Matrix mul

Sun Nov 23 12:37:15 PST 2008

On Sun, Nov 23, 2008 at 6:15 PM, bearophile <bearophileHUGS at lycos.com> wrote:
> Bill Baxter:
>> Exactly.  That's why I haven't spent too much time benchmarking it.
>> It would be quite surprising if something I wrote in D outperformed
>> the ATLAS SSE3 optimized BLAS implementation.
>
> Performing many benchmarks teaches you that it's better not assume too much things. Nature and computers often find ways to surprise you :-)

I do find all your benchmark postings interesting.  I'd heard the DMD
fp codegen wasn't so great, but I'm quite convinced now.
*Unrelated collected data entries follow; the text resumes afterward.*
Relaxed surfaces of ZrB2 (P6/mmm)

Miller indices refer to the conventional cell with roughly a = 3.2 Å, c = 3.5 Å. A slab's termination, or an adsorbate's site, needn't be the most stable one. Unless it was free, the lattice is the bulk crystal's, which may come from another functional.

A (22-41) slab (56 B and 28 Zr atoms), relaxed in r2SCAN:
84
Lattice="7.776 0 0 3.9051 10.2673 0 0 0 25.8206" pbc="T T F"
B 6.765 7.583 7.737
B 6.21 9.035 7.738
Zr 3.368 1.241 7.906
Zr 9.154 6.409 7.911
B 4.167 3.566 8.328
B 3.532 5.199 8.33
B 5.527 0.095 8.362
B 10.038 8.714 8.363
Zr 6.496 2.453 8.597
Zr 4.476 7.548 8.555
B 6.873 6.433 8.976
B 5.545 9.987 8.963
B 1.073 1.381 9.078
B 7.545 4.803 9.081
Zr 1.944 3.662 9.415
Zr 7.863 8.835 9.445
B 4.888 0.884 9.82
B 4.24 2.567 9.809
B 2.916 5.988 9.818
B 10.062 7.692 9.829
Zr 5.206 4.888 10.135
Zr 11.068 10.044 10.149
B 8.119 2.085 10.558
B 7.469 3.795 10.559
B 6.157 7.214 10.562
B 5.521 8.913 10.566
Zr 2.613 0.981 10.977
Zr 8.436 6.118 10.979
B 3.57 3.297 11.363
B 2.915 5.01 11.364
B 9.428 8.438 11.386
B 8.788 10.159 11.386
Zr 5.855 2.212 11.74
Zr 3.908 7.333 11.737
B 8.115 1.108 12.137
B 6.819 4.523 12.131
B 6.167 6.233 12.12
B 4.885 9.662 12.124
Zr 1.305 3.424 12.532
Zr 7.144 8.556 12.527
B 4.221 0.619 12.91
B 3.576 2.328 12.91
B 2.282 5.744 12.91
B 9.412 7.453 12.91
Zr 4.553 4.648 13.289
Zr 10.395 9.783 13.294
B 7.467 1.838 13.7
B 6.815 3.549 13.69
B 5.518 6.964 13.683
B 4.878 8.677 13.696
Zr 1.949 0.738 14.084
Zr 7.779 5.86 14.081
B 8.751 8.18 14.435
B 8.111 9.901 14.435
B 2.942 3.062 14.456
B 2.288 4.775 14.458
Zr 5.197 1.953 14.842
Zr 3.244 7.091 14.843
B 7.477 0.858 15.259
B 6.164 4.276 15.262
B 5.515 5.986 15.263
B 4.242 9.426 15.254
Zr 8.428 3.184 15.685
Zr 6.471 8.295 15.671
B 3.572 0.379 15.992
B 2.941 2.084 16.003
B 9.394 5.504 16.012
B 8.746 7.187 16
Zr 3.914 4.41 16.406
Zr 9.676 9.504 16.376
B 6.088 3.269 16.74
B 4.785 6.691 16.743
B 6.76 1.639 16.845
B 4.217 8.352 16.857
Zr 7.138 5.619 17.224
Zr 1.382 0.524 17.266
B 2.325 2.873 17.491
B 9.466 4.505 17.493
B 8.107 7.977 17.459
B 7.501 9.625 17.458
Zr 4.479 1.662 17.91
Zr 10.266 6.83 17.915
B 6.869 0.488 18.083
B 3.553 9.304 18.082

Relaxed crystal structures

SrSiO3 (P-1), relaxed in r2SCAN:
{"group": "P-1", "cell": {"a": 6.944, "b": 6.957, "c": 9.705, "alpha": 69.54, "beta": 83.24, "gamma": 75.49}, "sites": [["Sr", "2i", 0.0789, 0.4124, 0.3373], ["Sr", "2i", 0.2402, 0.251, 0.9976], ["Sr", "2i", 0.4127, 0.7704, 0.349], ["Si", "2i", 0.0445, 0.0179, 0.7044], ["Si", "2i", 0.2691, 0.7698, 0.9786], ["Si", "2i", 0.3849, 0.6636, 0.7071], ["O", "2i", 0.0318, 0.7413, 0.3943], ["O", "2i", 0.1335, 0.6034, 0.0554], ["O", "2i", 0.1363, 0.1009, 0.2611], ["O", "2i", 0.1373, 0.9937, 0.862], ["O", "2i", 0.2342, 0.8939, 0.622], ["O", "2i", 0.2731, 0.4756, 0.7377], ["O", "2i", 0.3822, 0.8371, 0.0824], ["O", "2i", 0.4254, 0.3718, 0.4004], ["O", "2i", 0.4403, 0.6866, 0.8612]]}

Sr6BeSi6O18 (P1), relaxed in r2SCAN:
{"group": "P1", "cell": {"a": 7.117, "b": 7.059, "c": 9.755, "alpha": 66.99, "beta": 81.29, "gamma": 80.36}, "sites": [["Sr", "1a", 0.0789, 0.4124, 0.3373], ["Sr", "1a", 1.0148, 0.5813, 0.6803], ["Sr", "1a", 0.2937, 0.2413, 1.0004], ["Sr", "1a", 0.8037, 0.721, 0.0034], ["Sr", "1a", 0.4466, 0.7447, 0.337], ["Sr", "1a", 0.6721, 0.2014, 0.6802], ["Si", "1a", 0.1118, 0.0474, 0.6942], ["Si", "1a", 1.0076, 0.9646, 0.3065], ["Si", "1a", 0.3083, 0.7763, 0.9687], ["Si", "1a", 0.7894, 0.1906, 0.0402], ["Si", "1a", 0.4981, 0.6388, 0.7041], ["Si", "1a", 0.6547, 0.271, 0.315], ["O", "1a", 0.0803, 0.7258, 0.3985], ["O", "1a", 1.005, 0.2807, 0.6171], ["O", "1a", 0.1699, 0.5975, 0.0505], ["O", "1a", 0.9224, 0.373, 0.9671], ["O", "1a", 0.187, 0.0951, 0.2696], ["O", "1a", 0.9416, 0.8941, 0.7453], ["O", "1a", 0.1952, 1.0035, 0.8632], ["O", "1a", 0.9143, -0.0207, 0.1559], ["O", "1a", 0.4715, 0.8395, 0.546], ["O", "1a", 0.8286, 0.084, 0.3885], ["O", "1a", 0.3485, 0.4746, 0.7352], ["O", "1a", 0.7288, 0.4885, 0.2861], ["O", "1a", 0.4188, 0.8228, 0.0819], ["O", "1a", 0.6819, 0.1151, 0.9427], ["O", "1a", 0.4603, 0.2479, 0.4309], ["O", "1a", 0.7044, 0.5308, 0.6762], ["O", "1a", 0.4804, 0.7146, 0.8487], ["O", "1a", 0.6135, 0.2509, 0.1603], ["Be", "1a", 0.3636, 0.0452, 0.5321]]}

Relaxed structures: Cd4La3GdPd8

In Cd4La3GdPd8, every Gd atom was replaced by Y, Ce or Lu. Each began in the structure of Cd4La3GdPd8, and the atoms and the lattice relaxed within its symmetry.

Cd4La3YPd8 (R-3m), relaxed in r2SCAN (VASP):
{"group": "R-3m", "cell": {"a": 9.31, "c": 13.794}, "sites": [["Cd", "3b", 0, 0, 0.5], ["Cd", "9d", 0, 0.5, 0.5], ["La", "9e", 0, 0.5, 0], ["Pd", "6c", 0, 0, 0.2071], ["Pd", "18h", 0.0018, 0.5009, 0.7816], ["Y", "3a", 0, 0, 0]]}

Cd4La3YPd8 (R-3m), relaxed in MS-B86bl (VASP):
{"group": "R-3m", "cell": {"a": 9.309, "c": 13.81}, "sites": [["Cd", "3b", 0, 0, 0.5], ["Cd", "9d", 0, 0.5, 0.5], ["La", "9e", 0, 0.5, 0], ["Pd", "6c", 0, 0, 0.2064], ["Pd", "18h", 0.0015, 0.5008, 0.7848], ["Y", "3a", 0, 0, 0]]}

Cd4La3CePd8 (R-3m), relaxed in r2SCAN (VASP):
{"group": "R-3m", "cell": {"a": 9.327, "c": 13.866}, "sites": [["Cd", "3b", 0, 0, 0.5], ["Cd", "9d", 0, 0.5, 0.5], ["Ce", "3a", 0, 0, 0], ["La", "9e", 0, 0.5, 0], ["Pd", "6c", 0, 0, 0.2063], ["Pd", "18h", 0.0021, 0.5011, 0.7819]]}

Cd4La3CePd8 (R-3m), relaxed in MS-B86bl (VASP):
{"group": "R-3m", "cell": {"a": 9.334, "c": 13.813}, "sites": [["Cd", "3b", 0, 0, 0.5], ["Cd", "9d", 0, 0.5, 0.5], ["Ce", "3a", 0, 0, 0], ["La", "9e", 0, 0.5, 0], ["Pd", "6c", 0, 0, 0.2024], ["Pd", "18h", 0.0019, 0.5009, 0.7838]]}

Cd4La3LuPd8 (R-3m), relaxed in r2SCAN (VASP):
{"group": "R-3m", "cell": {"a": 9.306, "c": 13.648}, "sites": [["Cd", "3b", 0, 0, 0.5], ["Cd", "9d", 0, 0.5, 0.5], ["La", "9e", 0, 0.5, 0], ["Lu", "3a", 0, 0, 0], ["Pd", "6c", 0, 0, 0.2044], ["Pd", "18h", 0.0037, 0.5018, 0.7781]]}

Cd4La3LuPd8 (R-3m), relaxed in MS-B86bl (VASP):
{"group": "R-3m", "cell": {"a": 9.296, "c": 13.646}, "sites": [["Cd", "3b", 0, 0, 0.5], ["Cd", "9d", 0, 0.5, 0.5], ["La", "9e", 0, 0.5, 0], ["Lu", "3a", 0, 0, 0], ["Pd", "6c", 0, 0, 0.2034], ["Pd", "18h", 0.0035, 0.5018, 0.7805]]}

In this particular case I just haven't had any performance problems
with my setup yet, so I haven't felt the need to investigate.  I
needed various LAPACK routines anyway, and LAPACK depends on BLAS, so
BLAS is just sitting there.  I might as well use it. Anyway I gave it
a try, and it does multiply the 400x400 matrices about 6.7x faster
than the fastest result from the naive mult implementation in your
benchmark.  However it should be noted that BLAS only accepts
contiguous arrays, so I only tried it on your V2 allocation strategy
that allocates one big array.

--bb